Here's the story: Deborah Hobbs, 41, says her boss, Sheriff Carson Smith of Pender County, near Wilmington, told her to get married, move out or find another job after he found out she and her boyfriend had been living together for three years. The couple did not want to get married, so Hobbs quit in 2004. State Superior Court Judge Benjamin Alford issued the ruling late Wednesday, saying the law violated Hobbs' constitutional right to liberty. He cited a 2003 Supreme Court ruling that struck down a Texas sodomy law. That ruling showed that "the government has no business regulating relationships between two consenting adults in the privacy of their own home," Jennifer Rudinger, executive director of the ACLU of North Carolina, said in a statement. She added that "the idea that the government would criminalize people's choice to live together out of wedlock in this day and age defies logic and common sense." A Cooper spokeswoman said Thursday that lawyers had not decided whether to appeal. Hobbs said Thursday she was "very happy for myself and for everyone else this law has affected." She added that she hasn't thought about applying for another job with the sheriff's office. Rudinger said that since 1997, the law has spawned about 36 criminal cases in North Carolina. State officials have said the number of people actually convicted under the law -- formally known as the fornication and adultery statute -- is not clear. The law also has been used to deny compensation to crime victims, child custody, health benefits, probation and parole, Rudinger said. The law states, in part: "If any man and woman, not being married to each other, shall lewdly and lasciviously associate, bed and cohabit together, they shall be guilty of a Class 2 misdemeanor." About 144,000 unmarried couples live together in North Carolina, according to the 2000 census. The ACLU says along with North Carolina, Virginia, West Virginia, Florida, Michigan, Mississippi and North Dakota have laws that prohibit cohabitation.

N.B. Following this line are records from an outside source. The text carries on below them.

First-principles data

GGA-PBEsol run on Re3Ir (space group I4/mmm), (100) surface, 5.8 Å film finished: DOS within ~0.2 eV of E_F = 1.315 states/eV per atom
GGA-PBEsol run on ordered Hf0.5Zr0.5C (space group P4/nmm) finished: DOS within ~0.2 eV of E_F = 0.144 states/eV per atom
GGA-PBEsol run on Zr2NC (space group R-3m), (11-20) surface, 6.5 Å film finished: DOS within ~0.2 eV of E_F = 0.503 states/eV per atom
GGA-PBE run on Bi2Te3-type In2Te3 (space group R-3m), 2D slab, 3 layers thick (remark: doubtful) finished: DOS within ~0.2 eV of E_F = 0.307 states/eV per atom
PW91 run on Al1 Cr1 Mo1 (space group I4mm) (remark: doubtful) finished: DOS within ~0.2 eV of E_F = 0.895 states/eV per atom, mean magnitude of the group velocity on the Fermi surface = 2.777 10⁵ m/s
r2SCAN+rVV10 run on Pb3 Si5(11-20) surface (space group R3m), film 10.7 angstroms in thickness finished: DOS within ~0.2 eV of E_F = 0.275 states/eV per atom
GGA-PBEsol run on Ge1 Sb2 Te4 (space group R-3m) (remark: doubtful) finished: DOS within ~0.2 eV of E_F = 0.320 states/eV per atom
GGA-PBE run on ZrTiN2 (space group R-3m) finished: DOS within ~0.2 eV of E_F = 0.407 states/eV per atom
PBE+D2 run on Ca1 Co1 Fe1 P2(100) surface (space group I-4m2), film 3.8 angstroms in thickness (remark: doubtful) finished: DOS within ~0.2 eV of E_F = 0.948 states/eV per atom
r2SCAN+rVV10 run on MoReS2Te2 (space group Cm) finished: DOS within ~0.2 eV of E_F = 0.415 states/eV per atom
r²SCAN run on Ge1 Pb2(100) surface (space group I-4m2), film 7.0 angstroms in thickness finished: DOS within ~0.2 eV of E_F = 0.241 states/eV per atom
r²SCAN run on C1 N1 Ta1 Ti1(11-20) surface (space group R3m), film 9.2 angstroms in thickness finished: DOS within ~0.2 eV of E_F = 0.320 states/eV per atom
GGA-PBE run on orthorhombic PtSi (space group Pnma) finished: DOS within ~0.2 eV of E_F = 0.247 states/eV per atom
GGA-PBEsol run on Mn(110) surface (space group Fm-3m), film 12.4 angstroms in thickness (remark: doubtful) finished: DOS within ~0.2 eV of E_F = 1.507 states/eV per atom
LDA run on C54-TiSi2(010) surface, film 4.1 angstroms in thickness finished: DOS within ~0.2 eV of E_F = 0.778 states/eV per atom
GGA-PBEsol run on C3 Ta2 Zr1(001) surface (space group I4/mmm), film 20.3 angstroms in thickness finished: DOS within ~0.2 eV of E_F = 0.342 states/eV per atom
GGA-PBEsol run on C1 Nb1, thin film exposing the (001) face, ~11 Å thick, outermost Nb replaced by Hf finished: DOS within ~0.2 eV of E_F = 0.312 states/eV per atom
LDA (VWN) run on Ag1 Ti2(110) surface (space group I4/mmm), film 8.1 angstroms in thickness finished: DOS within ~0.2 eV of E_F = 1.448 states/eV per atom
GGA-PBE run on Cu (space group Fm-3m), (001) surface, 3.6 Å film finished: DOS within ~0.2 eV of E_F = 0.343 states/eV per atom
GGA-PBE run on In4 Ni1(110) surface (space group Ccce), film 5.6 angstroms in thickness finished: DOS within ~0.2 eV of E_F = 0.674 states/eV per atom
GGA-PBEsol run on ordered Ta0.5Nb0.5C(110) surface (space group P4/mmm), film 6.6 angstroms in thickness (remark: doubtful) finished: DOS within ~0.2 eV of E_F = 0.417 states/eV per atom
GGA-PBEsol run on monoclinic CoGe(100) surface, film 5.7 angstroms in thickness finished: DOS within ~0.2 eV of E_F = 0.843 states/eV per atom
PBE+D3 run on Cu1 I2 O2 Sr2 (space group I4/mmm) finished: DOS within ~0.2 eV of E_F = 0.145 states/eV per atom
LDA run on C1 Si6 Sn1(11-20) surface (space group R3m), film 11.2 angstroms in thickness finished: DOS within ~0.2 eV of E_F = 0.252 states/eV per atom
GGA-PBE run on ordered Zr0.5Ti0.5Si(010) surface (space group Pmc2_1), film 10.3 angstroms in thickness finished: DOS within ~0.2 eV of E_F = 0.693 states/eV per atom
GGA-PBE run on Co2 Cu1(100) surface (space group I4/mmm), film 3.8 angstroms in thickness finished: DOS within ~0.2 eV of E_F = 1.182 states/eV per atom, spin polarization P close to the Fermi level = -72.11 %, maximum site-projected spin moment = 1.907 Bohr magnetons
PW91 run on ordered Hf0.5Ti0.5Si2(110) surface (space group F222), film 8.5 angstroms in thickness finished: DOS within ~0.2 eV of E_F = 0.614 states/eV per atom
PBEsol+D3(BJ) run on B20 AuBe(001) surface, film 7.0 angstroms in thickness finished: DOS within ~0.2 eV of E_F = 0.257 states/eV per atom
GGA-PBE run on rock-salt NiO(001) surface, film 10.2 angstroms in thickness (remark: not the ground state; doubtful) finished: DOS within ~0.2 eV of E_F = 0.743 states/eV per atom, spin polarization P close to the Fermi level = -20.12 %, maximum site-projected spin moment = 1.148 Bohr magnetons
PW91 run on Ag1 Au1(11-20) surface (space group R-3m), film 8.8 angstroms in thickness (remark: doubtful) finished: DOS within ~0.2 eV of E_F = 0.247 states/eV per atom
GGA-PBEsol run on Pd1 Se1 (space group P6_3/mmc) finished: DOS within ~0.2 eV of E_F = 0.466 states/eV per atom
LDA run on ordered W0.4Mo0.6 (space group C2/m) finished: DOS within ~0.2 eV of E_F = 0.588 states/eV per atom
DFT results

ωB97M-V//ωB97X-D3(BJ) run on gaseous PCl2(OiPr), name: dichloro(isopropoxy)phosphine finished: P 3p AO contribution to the excess-electron MO (optimized anion) = 70 %, Cl 3p AO contribution to the excess-electron MO (optimized anion) = 19 %, O 2p AO contribution to the excess-electron MO (optimized anion) = 5 %, excess-electron orbital RMS radius (optimised anion) = 1.8 Å
ωB97M-V//ωB97X-D3(BJ) run on gaseous PFBr2, name: dibromofluorophosphine finished: P 3p AO contribution to the excess-electron MO (optimized anion) = 71 %, Br 4p AO contribution to the excess-electron MO (optimized anion) = 21 %, F 2p AO contribution to the excess-electron MO (optimized anion) = 6 %, excess-electron orbital RMS radius (optimised anion) = 1.8 Å
ωB97M-V//ωB97X-D3(BJ) run on gaseous Pt(PF3)2, name: bis(trifluorophosphine)platinum finished: P 3p AO contribution to the excess-electron MO (optimized anion) = 42 %, Pt 6s AO contribution to the excess-electron MO (optimized anion) = 18 %, F 2p AO contribution to the excess-electron MO (optimized anion) = 7 %, P 3s AO contribution to the excess-electron MO (optimized anion) = 4 %, fraction of the excess-electron orbital not spanned by the occupied free-atom shells at the anion equilibrium geometry = 25 %, excess-electron orbital RMS radius (optimised anion) = 2.4 Å
ωB97M-V//ωB97X-D3(BJ) run on gaseous PHCl, name: chlorohydridophosphorus finished: P 3p AO contribution to the excess-electron MO (optimized anion) = 90 %, Cl 3p AO contribution to the excess-electron MO (optimized anion) = 8 %, excess-electron orbital RMS radius (optimised anion) = 1.7 Å
ωB97M-V//ωB97X-D3(BJ) run on gaseous PEt2, name: diethylphosphorus finished: P 3p AO contribution to the excess-electron MO (optimized anion) = 89 %, H 1s AO contribution to the excess-electron MO (optimized anion) = 4 %, excess-electron orbital RMS radius (optimised anion) = 1.9 Å
ωB97M-V//ωB97X-D3(BJ) run on gaseous PHMe, name: hydrido(methyl)phosphorus finished: P 3p AO contribution to the excess-electron MO (optimized anion) = 94 %, excess-electron orbital RMS radius (optimised anion) = 1.8 Å
ωB97M-V//ωB97X-D3(BJ) run on gaseous RhH(PF3)4, name: hydridotetrakis(trifluorophosphine)rhodium finished: P 3p AO contribution to the excess-electron MO (optimized anion) = 34 %, Rh 4d AO contribution to the excess-electron MO (optimized anion) = 19 %, H 1s AO contribution to the excess-electron MO (optimized anion) = 15 %, F 2p AO contribution to the excess-electron MO (optimized anion) = 12 %, P 3s AO contribution to the excess-electron MO (optimized anion) = 10 %, fraction of the excess-electron orbital not spanned by the occupied free-atom shells at the anion equilibrium geometry = 9 %
ωB97M-V//ωB97X-D3(BJ) run on gaseous P(CF3)3, name: tris(trifluoromethyl)phosphine finished: P 3p AO contribution to the excess-electron MO (optimized anion) = 41 %, C 2p AO contribution to the excess-electron MO (optimized anion) = 16 %, C 2s AO contribution to the excess-electron MO (optimized anion) = 15 %, F 2p AO contribution to the excess-electron MO (optimized anion) = 11 %, P 3s AO contribution to the excess-electron MO (optimized anion) = 7 %, fraction of the excess-electron orbital not spanned by the occupied free-atom shells at the anion equilibrium geometry = 9 %
ωB97M-V//ωB97X-D3(BJ) run on gaseous P(CF3)2, name: bis(trifluoromethyl)phosphorus finished: P 3p AO contribution to the excess-electron MO (optimized anion) = 86 %, F 2p AO contribution to the excess-electron MO (optimized anion) = 6 %, C 2p AO contribution to the excess-electron MO (optimized anion) = 6 %, excess-electron orbital RMS radius (optimised anion) = 1.6 Å
ωB97M-V//ωB97X-D3(BJ) run on gaseous PCl2Br, name: bromodichlorophosphine finished: P 3p AO contribution to the excess-electron MO (optimized anion) = 66 %, Cl 3p AO contribution to the excess-electron MO (optimized anion) = 19 %, Br 4p AO contribution to the excess-electron MO (optimized anion) = 12 %, excess-electron orbital RMS radius (optimised anion) = 1.9 Å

Aw...not only are my boyfriend and I living in sin in VA, we're also committing a misdemeanor. That's fun. Damn those 200 year-old conservatives. I just don't understand how our relationship is lewd... Just because we didn't "officially" get ALL of our family and friends together (yet) to drink and listen to us say "I do" doesn't mean we don't already live by the values of a married couple. Plus, living alone in a nice condo in the DC metro area gets expensive. Why do conservative people not understand that I have to live with him so I can have a nice house, car, etc. and still have lots of money leftover to buy shoes? [source]

1 comment:

Anonymous said...

haha did you really write a "yet" in there about not being married!?